Our Declaration of Digital Interdependence
The first thing we did was to read and remix the original Declaration of Independence. The text was written by the influencers of the day, and it has shown some staying power, so why recreate the wheel?
We needed to update the document for our purposes, so we used an etherpad on our own server and started editing:
Once we were all satisfied, we e-signed it:
Please_DocuSign_OUR_DECLARATION_OF_DIGITAL_I-1
O…SLAP!
In our conversations, learners pointed out that their school email addresses all start with their ID numbers. Students don’t own those ID numbers. IDs are assigned upon enrollment and surrendered when students graduate, transfer, or get kicked out.
The data that students create doesn’t belong to them either. Someone else owns the servers, and that means someone else controls the fate of the data.
Learning management systems such as Canvas, student information systems such as Aeries, and feature suites such as Google Classroom or Microsoft 365 all profit handsomely off the content and metadata students create. Schools and districts buy this software. Teachers and students are directed to use it.
So, just like the colonists, we are leaving the nest and creating an alternative. We are building the Open-Source Learning Academy Protocol (OSLAP). OSLAP is a protocol, and not a platform, because OSLAP:
- Reinforces Open-Source Learning Academy principles through its architecture and use.
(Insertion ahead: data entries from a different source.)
First-principles data

the (010) Si₃Ge₂Sn surface in Imm2 (4.0 Å film, hydrogen-capped) was studied in HSE06@PBE, where its calculated Eg^dir equals 2.249 eV.

A neutral gallium antisite on the aluminum site (site 3 of 3) in Al₃Ga₂InN₆ in P3m1 (36-atom cell) was studied in PBEsol, where its calculated largest Eg near the Fermi energy equals 1.191 eV and its calculated gap between the highest occupied and lowest unoccupied levels equals 1.191 eV.

Within PBEsol+D3(BJ), the (010) ordered CdS₀.₅Se₀.₅ surface in Pmc2₁ (7.3 Å film) is found to have an ionisation energy of 5.66 eV.

LaYAl2O6 in R32 was studied in LDA (remark: doubtful: the cell and its end members may not have kept one structure), where its ΔE_mix vs. R3̄c LaAlO₃ and R3̄c YAlO₃ equals 20.53 meV/atom.

The (0001) surface of hexagonal diamond Si in P63/mmc (19.1 Å film, hydrogen-capped) was studied in SevenNet-0 (machine-learned potential), where its E_surf with the bulk solid and H₂ molecules as reference states equals -0.062 J m⁻².

Within LDA, the (112̄0) Li₃Sb surface in P6₃/mmc (6.8 Å film) is found to have an ionisation energy of 4.39 eV. Experiment gives Li3Sb (α, Na3As type, P63/mmc) an ionisation energy of 3.9 eV (photoemissive threshold).

ordered Ge₀.₇₅Si₀.₂₅ in P3m1 was studied in PBEsol, where its calculated gap between the highest occupied and lowest unoccupied levels equals 0.095 eV.

Selenium substituting for phosphorus (next to 6 Al) in Al₂ScP₃ in P6̄m2 (1 in 12) was studied in MS2 (remark: doubtful: the average over energy may be far from the value at the Fermi level itself, and can even change the other way), where its D(E) averaged from about 0.4 eV below to about 0.4 eV above EF equals 0.176 states/eV per atom.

- Supports the philosophy and values of Open-Source Learning – starting with giving people the choice to participate.
- Does not require anyone to pay to enter proprietary digital real estate.
OSLAP began with the culture of Open-Source Learning. We have curated on the public internet for more than ten years – always on someone else’s servers. Even though we can use online software such Blogger and other platforms without paying in currency, there is always a price, starting with our lack of informed agency. We know that somewhere out there, someone may be extracting value from our work in ways we can’t see.
Action Speaks Loudest
Last week we took an important step. After we signed our declaration, we had a meeting, and we agreed to move our data to our own servers. All of this is documented – in our data, in the recording of our conversation about our data, and ultimately in the actions we took to preserve and move our data.
Action is the ultimate authenticity. It was up to each of us to backup our blogs into .xml files that we downloaded to our machines and then uploaded to OSLAP.